London Mayor Sadiq Khan led the tributes in a heavily policed Trafalgar Square, vowing "Londoners will never be cowed by terrorism" after a 52-year-old UK-born man went on the rampage at Westminster.
"When Londoners face adversity we always pull together," he said. "Our response to this attack on our city, this attack on our way of life, this attack on our shared values, shows the world what it means to be a Londoner," he said.
"The victims were people who came from all corners of our world," he added.
The victims were reported to include an American man, a British woman of Spanish origin and a London policeman.
Parliament held a minute of silence to honor the dead.
Police said the attacker was a British citizen named Khalid Masood, born in Kent, in southeast England.
Standing alongside Home Secretary Amber Rudd and Craig Mackey, the acting commissioner of London's Metropolitan Police, Khan lit a candle in an act mirrored by the crowds gathered in the famous square.
A man draped in Britain's Union Jack flag was among those lighting candles placed on sand, while others left flowers in the square.
Messages of defiance were brought to the vigil, including a "Hate will not divide us" sign held by a member of the public and "We are not afraid" written on the ground.
Retiree Wendy Scott was among the hundreds of people who came to Trafalgar Square to express her solidarity with victims of the attack.
"We will carry on," she told Agence France-Presse, before laying a bunch of daffodils in the square.

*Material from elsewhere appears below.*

Predictions of a model fitted to DFT for materials that may not exist.

With ML-DFT (r2SCAN), we obtain for Sc2Ge in No. 140 an average volume per atom of 20.7 Å3/atom.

Naveed Mirza, a Muslim student, said he had received "overwhelming" support since the attack described by police as "Islamist-related terrorism."
"We have come to say how, as Muslims, we unequivocally condemn all the violent actions that took place yesterday," he told AFP.
"People have been coming to us, they have been very supportive telling us we should have nothing to fear," Mirza added.
ISIS claimed one of its "soldiers" was behind the attack.
The Metropolitan Police held a meeting of faith leaders on Thursday to discuss how to tackle "the discord, distrust and fear that terrorists seek to create."
Police officers in Trafalgar Square were approached by numerous people who offered their condolences for their colleague who was stabbed to death outside Parliament.
"I told them I'm sorry for your loss and we stand by you for your work," said Anne-Marie Wilson, a 53-year-old charity worker.
"They have lost a brother, it could have been any one of us," she told AFP.
Masood intially drove across Westminster Bridge, ploughing into pedestrians before crashing the car and stabbing police officer Keith Palmer, before being shot by police.
Forty people were injured in total, including two people who are battling life-threatening injuries and five in a critical condition.
Veteran BBC Radio London broadcaster Robert Elms opened his show with a special message for the city as a whole. "I'm so proud of this city," he said. "This is a wise, grown-up, big city. We're not a place of panickers, or overreacters. We're Londoners. All of us, in our many forms and our different ways, pull together in a time like this."
Elms went on to say that, for him, the attack was horrific, but not surprising. And it also would not change the spirit of the city.
"There is slight calm that prevails on a day like this, if anything," he said. "Because people know that it's a serious day, and serious business has to go on. And that's what London does. It gets on with it."